Ewaso Lions works together with local communities to advance lion conservation. Programs promote human-carnivore coexistence, provide education, and build local capacity for wildlife rangers and community rangers.

There have been several studies with ethnic groups such as the Maasai; Ewaso's was the first of its kind to work with the Samburu community of northern Kenya. A suite of education initiatives and community outreach provided researchers with access to a wide range of areas and communities, and helped them gain an in-depth perspective on human-predator conflict, which enabled them to craft more effective conservation solutions.

The Warrior Watch program was the first project to involve Samburu warriors in conservation northern Kenya.

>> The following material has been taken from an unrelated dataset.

bonds' lengths held where DFT's own scan along that was highest. On the way in between the inhibitors, the potential found no hump that lay above both its own top of the reaction and a level 1.1 eV under the gas.", "doubts": ["Some of these results are doubtful; see the notes after them."], "values": [{"quantity": "energy of the constrained top, from the layer and the gas apart", "eV": {"r²SCAN+rVV10": 0.95, "HSE06-D3(BJ)": 1.02, "optB88-vdW": 0.75, "rev-vdW-DF2": 1.04, "ωB97M-V": 0.93}, "agreement": "The slab's 5 methods with dispersion agree on the sign, and span 0.29 eV, or 31% of r²SCAN+rVV10's value."}, {"quantity": "barrier, from the bound precursor to the constrained top", "eV": {"r²SCAN+rVV10": 1.66, "HSE06-D3(BJ)": 1.75, "optB88-vdW": 1.65, "rev-vdW-DF2": 1.67, "ωB97M-V": 1.68}, "agreement": "The slab's 5 methods with dispersion span 0.10 eV, or 6% of r²SCAN+rVV10's value."}, {"quantity": "that top less the same reaction's on the clean face, each from its own reactants apart, in its own cell and at its own best site, which needn't be the same one", "eV": {"r²SCAN+rVV10": -0.08, "HSE06-D3(BJ)": 0.07, "optB88-vdW": 0.04, "rev-vdW-DF2": -0.05, "ωB97M-V": 0.09}, "agreement": "The slab's 5 methods with dispersion disagree on the sign, and span 0.17 eV, about a value near zero."}, {"quantity": "reaction energy with all the products on the surface, from the layer and the gas apart", "eV": {"r²SCAN+rVV10": 0.33, "HSE06-D3(BJ)": 0.25, "optB88-vdW": 0.1, "rev-vdW-DF2": 0.42, "ωB97M-V": 0.09}, "agreement": "The slab's 5 methods with dispersion agree on the sign, and span 0.33 eV, or 100% of r²SCAN+rVV10's value."}, {"quantity": "reaction energy with its last product in the gas, from the layer and the gas apart", "eV": {"r²SCAN+rVV10": 0.53, "HSE06-D3(BJ)": 0.48, "optB88-vdW": 0.37, "rev-vdW-DF2": 0.61, "ωB97M-V": 0.3}, "agreement": "The slab's 5 methods with dispersion agree on the sign, and span 0.31 eV, or 58% of r²SCAN+rVV10's value."}], "states": [{"state": "the reaction's top", "energy_eV": 0.95, "lengths_Å": {"Ru117–O98": 2.3, "Ru117–C130": 2.59}, "height_of_its_Ru_above_the_undisturbed_layer's_highest_heavy_atom_Å": 0.9, "bonded_neighbours_Å": {"O98": "Si74 1.57, Ru117 2.30", "Ru117": "C132 1.84, C128 1.89, C119 2.09, C120 2.16, C121 2.26, C118 2.34, O98 2.30", "C130": "O131 1.14"}, "bader_charges_e": {"O98": -1.53, "Ru117": 0.98, "C130": 1.09}, "gap_eV": {"r²SCAN+rVV10": 2.84, "HSE06-D3(BJ)": 3.67}, "dipole_e_Å": -0.63}, {"state": "the products on the surface", "energy_eV": 0.33, "lengths_Å": {"Ru117–O98": 2.19, "Ru117–C130": 6.43}, "height_of_its_Ru_above_the_undisturbed_layer's_highest_heavy_atom_Å": 0.7, "bonded_neighbours_Å": {"O98": "Si74 1.57, Ru117 2.19", "Ru117": "C132 1.85, C128 1.88, C119 2.07, C120 2.17, C121 2.25, C118 2.27, O98 2.19", "C130": "O131 1.12"}, "bader_charges_e": {"O98": -1.52, "Ru117": 0.97, "C130": 1.2}, "gap_eV": {"r²SCAN+rVV10": 3.26, "HSE06-D3(BJ)": 4.22}, "dipole_e_Å": -0.73}, {"state": "the surface without what leaves", "energy_eV": 0.53, "lengths_Å": {"Ru117–O98": 2.19}, "height_of_its_Ru_above_the_undisturbed_layer's_highest_heavy_atom_Å": 0.7, "bonded_neighbours_Å": {"O98": "Si74 1.57, Ru117 2.19", "Ru117": "C132 1.85, C128 1.88, C119 2.07, C120 2.17, C121 2.25, C118 2.27, O98 2.19"}, "bader_charges_e": {"O98": -1.52, "Ru117": 0.97}, "gap_eV": {"r²SCAN+rVV10": 3.25, "HSE06-D3(BJ)": 4.22}, "dipole_e_Å": -0.72}], "notes_on_the_results": {"doubts": ["The springs bear a force of up to 0.9 eV/Å in the reaction's top, so it may lie some tenths of an eV from a true saddle."]}}, {"sort": "an attack at a lone pair of the inhibitor's N", "equation": "[C₅H₉N₂]* + Ru(tmm)(CO)₃ → [C₅H₉N₂]Ru(tmm)(CO)₂* + CO", "outcome": "Its products didn't keep their bonds as DFT relaxed them."}], "rates": {"celsius": [150, 250, 350], "gas_pressure_Pa": 10, "log10_collisions_with_a_site_per_second": [4.2, 4.2, 4.1], "the_whole_molecule": {"vibrations": "estimated", "entropy_of_adsorption_J_per_mol_K_at_250_C_and_1_bar": -184, "desorption": {"log10_prefactor_per_second_at_250_C": 17.6, "arrhenius_activation_energy_eV_at_250_C": {"r²SCAN+rVV10": 0.6, "rev-vdW-DF2": 0.52, "optB88-vdW": 0.79, "HSE06-D3(BJ)": 0.62, "ωB97M-V": 0.63}, "log10_rate_constant_per_second": {"r²SCAN+rVV10": [10.4, 11.8, 12.7], "rev-vdW-DF2": [11.3, 12.5, "at once"], "optB88-vdW": [8.2, 10.0, 11.2], "HSE06-D3(BJ)": [10.2, 11.6, 12.5], "ωB97M-V": [10.0, 11.4, 12.4], "spread": [3.1, 2.5, null]}}, "log10_share_of_sites_taken_if_it_did_not_react": {"r²SCAN+rVV10": [-6.2, -7.6, -8.6], "rev-vdW-DF2": [-7.1, -8.3, -9.2], "optB88-vdW": [-4.0, -5.8, -7.1], "HSE06-D3(BJ)": [-5.9, -7.4, -8.4], "ωB97M-V": [-5.8, -7.3, -8.3], "spread": [3.1, 2.5, 2.1]}}, "reactions": [{"equation": "O–H* + Ru(tmm)(CO)₃ → O–Ru(CO)₃(tmm·H)*", "note": "By r²SCAN+rVV10 at 150 °C its product mostly falls back, so its rate rests on the assumed further step, and would be higher if that is quicker.", "vibrations": "calculated and from the clean face and estimated", "over_its_transition_state_from_the_bound_molecule": {"log10_prefactor_per_second_at_250_C": 12.0, "arrhenius_activation_energy_eV_at_250_C": {"r²SCAN+rVV10": 1.16, "rev-vdW-DF2": 1.22, "optB88-vdW": 1.17, "HSE06-D3(BJ)": 1.24, "ωB97M-V": 1.37}, "log10_rate_constant_per_second": {"r²SCAN+rVV10": [-1.8, 0.8, 2.6], "rev-vdW-DF2": [-2.6, 0.2, 2.1], "optB88-vdW": [-1.9, 0.7, 2.5], "HSE06-D3(BJ)": [-2.7, 0.1, 2.0], "ωB97M-V": [-4.3, -1.2, 0.9], "spread": [2.5, 2.0, 1.7]}}, "log10_reverse_rate_constant_per_second": {"r²SCAN+rVV10": [1.2, 3.4, 4.9], "rev-vdW-DF2": [2.0, 4.0, 5.4], "optB88-vdW": [1.2, 3.4, 4.9], "HSE06-D3(BJ)": [1.0, 3.2, 4.8], "ωB97M-V": [-2.2, 0.7, 2.6], "spread": [4.2, 3.3, 2.8]}, "log10_rate_of_first_reaching_its_product_per_site_per_second": {"r²SCAN+rVV10": [-8.0, -6.8, -5.9], "rev-vdW-DF2": [-9.6, -8.1, -7.0], "optB88-vdW": [-5.9, -5.1, -4.5], "HSE06-D3(BJ)": [-8.6, -7.3, -6.4], "ωB97M-V": [-10.1, -8.5, -7.3], "spread": [4.2, 3.4, 2.8]}, "log10_rate_per_site_per_second_if_it_were_the_only_reaction": {"r²SCAN+rVV10": [-9.2, -10.2, -10.8], "rev-vdW-DF2": [-11.6, -12.1, -12.5], "optB88-vdW": [-7.1, -8.5, -9.4], "HSE06-D3(BJ)": [-9.7, -10.5, -11.1], "ωB97M-V": [-10.1, -9.2, -10.0], "spread": [4.5, 3.6, 3.1]}}, {"equation": "Ru(tmm)(CO)₃ → Ru(tmm)(CO)₂* + CO", "note": "A constrained structure stands in for its transition state, so its rate is rough.", "vibrations": "estimated", "over_its_transition_state_from_the_bound_molecule": {"log10_prefactor_per_second_at_250_C": 11.9, "arrhenius_activation_energy_eV_at_250_C": {"r²SCAN+rVV10": 1.61, "rev-vdW-DF2": 1.62, "optB88-vdW": 1.59, "HSE06-D3(BJ)": 1.69, "ωB97M-V": 1.62}, "log10_rate_constant_per_second": {"r²SCAN+rVV10": [-7.2, -3.6, -1.1], "rev-vdW-DF2": [-7.3, -3.6, -1.1], "optB88-vdW": [-7.0, -3.4, -0.9], "HSE06-D3(BJ)": [-8.2, -4.4, -1.7], "ωB97M-V": [-7.4, -3.7, -1.2], "spread": [1.2, 1.0, 0.8]}}, "log10_reverse_rate_constant_per_second": {"r²SCAN+rVV10": [5.1, 6.6, 7.7], "rev-vdW-DF2": [5.2, 6.7, 7.7], "optB88-vdW": [4.9, 6.4, 7.5], "HSE06-D3(BJ)": [3.4, 5.2, 6.5], "ωB97M-V": [2.5, 4.5, 5.9], "spread": [2.7, 2.2, 1.8]}, "desorption_of_its_by_product": {"log10_rate_constant_per_second": {"r²SCAN+rVV10": [12.7, "at once", "at once"], "rev-vdW-DF2": [12.8, "at once", "at once"], "optB88-vdW": [11.9, 12.5, 12.9], "HSE06-D3(BJ)": [12.3, 12.9, "at once"], "ωB97M-V": [12.6, "at once", "at once"], "spread": [0.9, null, null]}}, "log10_chance_that_a_colliding_molecule_reacts_before_it_leaves": {"r²SCAN+rVV10": [-17.6, -15.4, -13.8], "rev-vdW-DF2": [-18.6, -16.1, -14.4], "optB88-vdW": [-15.2, -13.4, -12.1], "HSE06-D3(BJ)": [-18.4, -15.9, -14.3], "ωB97M-V": [-17.4, -15.2, -13.6], "spread": [3.4, 2.7, 2.3]}, "log10_rate_per_site_per_second_if_it_were_the_only_reaction": {"r²SCAN+rVV10": [-13.4, -11.2, -9.6], "rev-vdW-DF2": [-14.4, -12.0, -10.3], "optB88-vdW": [-11.0, -9.2, -8.0], "HSE06-D3(BJ)": [-14.1, -11.8, -10.1], "ωB97M-V": [-13.2, -11.0, -9.5], "spread": [3.4, 2.8, 2.3]}}]}}, "run_times": ["annealing of the layer with the learned potential PET-MAD and D3(BJ) (116 atoms): 482 s on 16 vCPUs (Intel Xeon).", "search for the precursor's poses on the layer with the learned potential PET-MAD and D3(BJ) (133 atoms): 983 s on 16 vCPUs (AMD EPYC).", "search for the precursor's reaction in the layer with the learned potential PET-MAD and D3(BJ), 3 runs (133 atoms): 2,487 to 3,321 s each on 16 vCPUs (AMD EPYC).", "r²SCAN+rVV10 relaxation of a molecule in the DFT code, with the learned potential PET-MAD choosing the steps, 2 runs (2 to 17 atoms): 14 to 42 s each on 8 vCPUs (AMD EPYC).", "r²SCAN+rVV10 single point of a molecule in the DFT code, with a search for lower electronic states, 2 runs (2 to 17 atoms): 18 to 45 s each on 8 vCPUs (AMD EPYC).", "r²SCAN+rVV10 relaxation, with the learned potential PET-MAD choosing the steps, 11 runs (116 to 133 atoms): 20 to 503 s each on 16 vCPUs (AMD EPYC, Intel Xeon).", "anneals by molecular dynamics, and relaxations with a learned potential, and not DFT, 5 runs (133 atoms): 49 to 192 s each on one shared H100.", "r²SCAN+rVV10 single point, with a search for lower electronic states, 10 runs (116 to 133 atoms): 53 to 230 s each on 16 vCPUs (AMD EPYC, Intel Xeon).", "r²SCAN+rVV10 search for a saddle in the DFT code, with the learned potential PET-MAD choosing the steps, 4 runs (133 atoms): 227 to 488 s each on 16 vCPUs (AMD EPYC, Intel Xeon).", "rev-vdW-DF2 single point, with a search for lower electronic states (116 atoms): 62 s on 16 vCPUs (Intel Xeon).", "optB88-vdW single point, with a search for lower electronic states (116 atoms): 41 s on 16 vCPUs (AMD EPYC).", "HSE06-D3(BJ) single point, with a search for lower electronic states (116 atoms): 191 s on 16 vCPUs (AMD EPYC).", "ωB97M-V single point, with a search for lower electronic states (116 atoms): 663 s on 16 vCPUs (Intel Xeon).", "rev-vdW-DF2 single point of a molecule in the DFT code, with a search for lower electronic states, 2 runs (2 to 17 atoms): 12 to 36 s each on 8 vCPUs (AMD EPYC).", "optB88-vdW single point of a molecule in the DFT code, with a search for lower electronic states, 2 runs (2 to 17 atoms): 10 to 38 s each on 8 vCPUs (AMD EPYC).", "HSE06-D3(BJ) single point of a molecule in the DFT code, with a search for lower electronic states (17 atoms): 16 s on one H200.", "ωB97M-V single point of a molecule in the DFT code, with a search for lower electronic states (17 atoms): 24 s on one H200.", "HSE06-D3(BJ) single point of a molecule in the DFT code, with a search for lower electronic states (2 atoms): 11 s on 8 vCPUs (AMD EPYC).", "ωB97M-V single point of a molecule in the DFT code, with a search for lower electronic states (2 atoms): 28 s on 8 vCPUs (AMD EPYC).", "rev-vdW-DF2 single points on 9 structures in the DFT code, with a search for lower electronic states (133 atoms): 616 s on 16 vCPUs (Intel Xeon).", "optB88-vdW single points on 9 structures in the DFT code, with a search for lower electronic states (133 atoms): 768 s on 16 vCPUs (Intel Xeon).", "HSE06-D3(BJ) single points on 9 structures in the DFT code, with a search for lower electronic states (133 atoms): 1,621 s on 16 vCPUs (AMD EPYC).", "ωB97M-V single points on 9 structures in the DFT code, with a search for lower electronic states (133 atoms): 10,121 s on 16 vCPUs (Intel Xeon).", "r²SCAN+rVV10 force constants by finite differences in the DFT code, 3 runs (116 to 133 atoms): 227 to 2,108 s each on 16 vCPUs (Intel Xeon).", "r²SCAN+rVV10 force constants by finite differences in the DFT code (17 atoms): 810 s on 8 vCPUs (AMD EPYC)."]}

Samburu warriors, much like their cousins the Maasai, are important stakeholders in wildlife conservation—they spend years living in wildlife areas and are responsible for their communities' security—and yet they are often neglected in conservation decision-making. The Warrior Watch program involves Samburu warriors in wildlife issues and provides incentives for them to protect wildlife. The program provides warriors with food and education instead of a salary, which makes it more sustainable.

With Shivani's most recent Big Cats Initiative grant, Ewaso Lions proposes to focus on dwindling cheetah populations by addressing threats to the cheetahs' long-term survival and promoting coexistence between local pastoralists and cheetahs.

The team will also gather data on cheetahs living in community conservancies and enhance data collection and community engagement by expanding the Warrior Watch program in two new conservancies.